§ **What this task involves**: From the text on the Caltech wind energy laboratory, list every type of airflow measurement said to be conducted around and within the turbine array.
═════ Document excerpt ═════
The Caltech Field Laboratory for Optimized Wind Energy (FLOWE) was established in 2010 to demonstrate and test new wind energy technologies at full-scale and under natural wind conditions. Located in northern Los Angeles Country, FLOWE includes a research wind farm comprised of 42 1.2-kW vertical-axis wind turbines. The turbine array is reconfigurable to study the effect of various spatial arrangements on wind farm performance. In addition, point-wise, two-dimensional and volumetric measurements of airflow around and within the turbine array are conducted using laser velocimetry techniques. Research at FLOWE aims to optimize arrangements of vertical-axis wind turbines in order to avoid destructive aerodynamic interference among the turbines and, potentially, to achieve constructive interference between adjacent turbines. The net result is significantly higher power extraction from a given wind farm footprint.
═════ Provided data ═════
Relaxed point defects in Dy2O3 (P-3m1)

Each is one defect in a periodic cell, named by the atoms that it adds and removes. Nearby atoms may have rearranged, and its site needn't be the most stable one. Unless it was free, the lattice is the bulk crystal's, which may come from another functional.

One interstitial Cu atom (CuDy28O42, charge +3, atomic moments summing to 1.9 μB), loosely relaxed in r2SCAN:
71
Lattice="1.8281 -9.4989 0 -7.3122 -6.3326 -5.8077 9.1403 -3.1663 -5.8077" pbc="T T T"
Dy 3.638 -16.729 -10.386
Dy 3.732 -10.623 -10.415
Dy 1.811 -13.682 -10.157
O 3.447 -8.559 -9.583
O 0.166 -8.549 -9.606
O 0.007 -14.782 -9.547
O 3.637 -14.766 -9.526
O 1.817 -11.425 -9.545
Cu 1.813 -9.491 -8.711
O 1.824 -13.711 -7.886
O 5.453 -13.7 -7.863
O 1.811 -7.557 -7.874
O -1.79 -7.384 -7.894
O 5.425 -7.4 -7.893
O -1.821 -13.682 -7.824
O 7.26 -10.536 -7.82
O 0.185 -10.42 -7.831
O 3.472 -10.439 -7.821
Dy 3.648 -14.799 -7.255
Dy -1.761 -11.566 -7.257
Dy -3.614 -8.452 -7.317
Dy 5.432 -5.278 -7.315
Dy -0.009 -14.764 -7.246
Dy 5.41 -11.584 -7.248
Dy 7.282 -8.422 -7.239
Dy 1.827 -11.747 -7.029
Dy -0.094 -8.36 -6.986
Dy 3.727 -8.372 -6.997
O 3.652 -12.668 -5.856
O -3.69 -12.673 -5.764
O 7.328 -12.667 -5.81
O 0.013 -12.634 -5.839
O -5.505 -9.492 -5.794
O -1.819 -9.481 -5.817
O 5.441 -9.48 -5.795
O -3.685 -6.336 -5.785
O 0.001 -6.322 -5.808
O 3.634 -6.322 -5.827
O 7.305 -6.332 -5.779
O 9.124 -9.472 -5.746
O 1.815 -9.425 -5.662
Dy 7.215 -4.283 -4.616
Dy 7.37 -10.565 -4.354
Dy -3.668 -10.548 -4.358
Dy 3.663 -4.224 -4.364
Dy -1.917 -13.748 -4.348
Dy -0.007 -10.551 -4.325
Dy 3.67 -10.528 -4.318
Dy -1.89 -7.361 -4.283
Dy 1.813 -7.386 -4.291
Dy 5.513 -7.373 -4.29
Dy -0.024 -4.253 -4.315
O -1.856 -11.632 -3.777
O 1.837 -11.621 -3.783
O 5.52 -11.609 -3.782
O -3.709 -8.432 -3.708
O -0.049 -8.42 -3.74
O 3.669 -8.411 -3.729
O -1.88 -5.252 -3.75
O 1.834 -5.249 -3.748
O 5.518 -5.25 -3.714
O -0.036 -10.571 -2.063
O 3.689 -10.562 -2.059
O 1.798 -7.356 -2.012
O -0.028 -4.23 -2.048
O 3.689 -4.227 -2.047
Dy -0.032 -8.453 -1.479
Dy 3.64 -8.433 -1.469
Dy 1.831 -5.225 -1.483
Dy -0.002 -2.091 -1.505
O 1.828 -9.557 -0.144

One interstitial Cu atom (CuDy28O42, charge -1), loosely relaxed in r2SCAN:
71
Lattice="1.8281 -9.4989 0 -7.3122 -6.3326 -5.8077 9.1403 -3.1663 -5.8077" pbc="T T T"
Dy 1.849 -13.637 -10.205
Dy 3.788 -10.604 -10.11
Dy 3.57 -16.834 -9.976
Dy -0.071 -10.403 -9.97
O 0.096 -14.803 -9.503
O 3.645 -14.742 -9.516
O 1.802 -11.468 -9.528
O 3.582 -8.453 -9.507
O -0.046 -8.353 -9.081
O 5.536 -13.789 -7.931
O -1.733 -13.707 -7.87
O 1.886 -13.627 -7.859
O 7.335 -10.543 -7.943
O 5.5 -7.408 -7.89
O 3.77 -10.583 -7.82
O 0.011 -10.537 -7.67
O 1.881 -7.34 -7.673
O -1.857 -7.332 -7.647
Dy -3.612 -8.505 -7.276
Dy 7.359 -8.43 -7.252
Dy 0.095 -14.72 -7.234
Dy 3.69 -14.704 -7.236
Dy 5.573 -11.703 -7.242
Dy -1.842 -11.614 -7.206
Dy 1.893 -11.544 -7.239
Dy 3.71 -8.46 -7.225
Dy 5.542 -5.293 -7.247
Dy -0.006 -8.39 -6.989
O 7.113 -12.865 -5.87
Cu -7.203 -6.396 -5.851
O -3.618 -12.658 -5.814
O 0.022 -12.694 -5.777
O 3.794 -12.701 -5.823
O -1.92 -9.578 -5.832
O -5.456 -9.548 -5.828
O 2.015 -9.538 -5.818
O 5.631 -9.512 -5.804
O 9.131 -9.131 -5.821
O 7.328 -6.415 -5.842
O 3.796 -6.345 -5.764
O 0.013 -6.199 -5.83
O -3.68 -6.319 -5.717
O 9.513 -11.75 -5.509
Dy -1.855 -13.758 -4.358
Dy 0.06 -10.668 -4.438
Dy -3.614 -10.611 -4.39
Dy 3.808 -10.59 -4.439
Dy 7.47 -10.544 -4.38
Dy 1.981 -7.415 -4.43
Dy 5.614 -7.378 -4.379
Dy -1.862 -7.349 -4.437
Dy 0.038 -4.289 -4.415
Dy 3.709 -4.254 -4.381
O 0.038 -8.458 -4.085
O 1.933 -11.648 -3.877
O -1.772 -11.641 -3.777
O 5.666 -11.626 -3.77
O 3.795 -8.464 -3.82
O -1.824 -5.277 -3.779
O 1.873 -5.346 -3.8
O -3.562 -8.518 -3.749
O 5.538 -5.284 -3.679
O 0.101 -10.602 -2.16
O 3.768 -10.607 -2.219
O 0.06 -4.282 -2.18
O 1.898 -7.476 -2.144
═════
§ **Output for this task**:
- Point-wise
- Two-dimensional
- Volumetric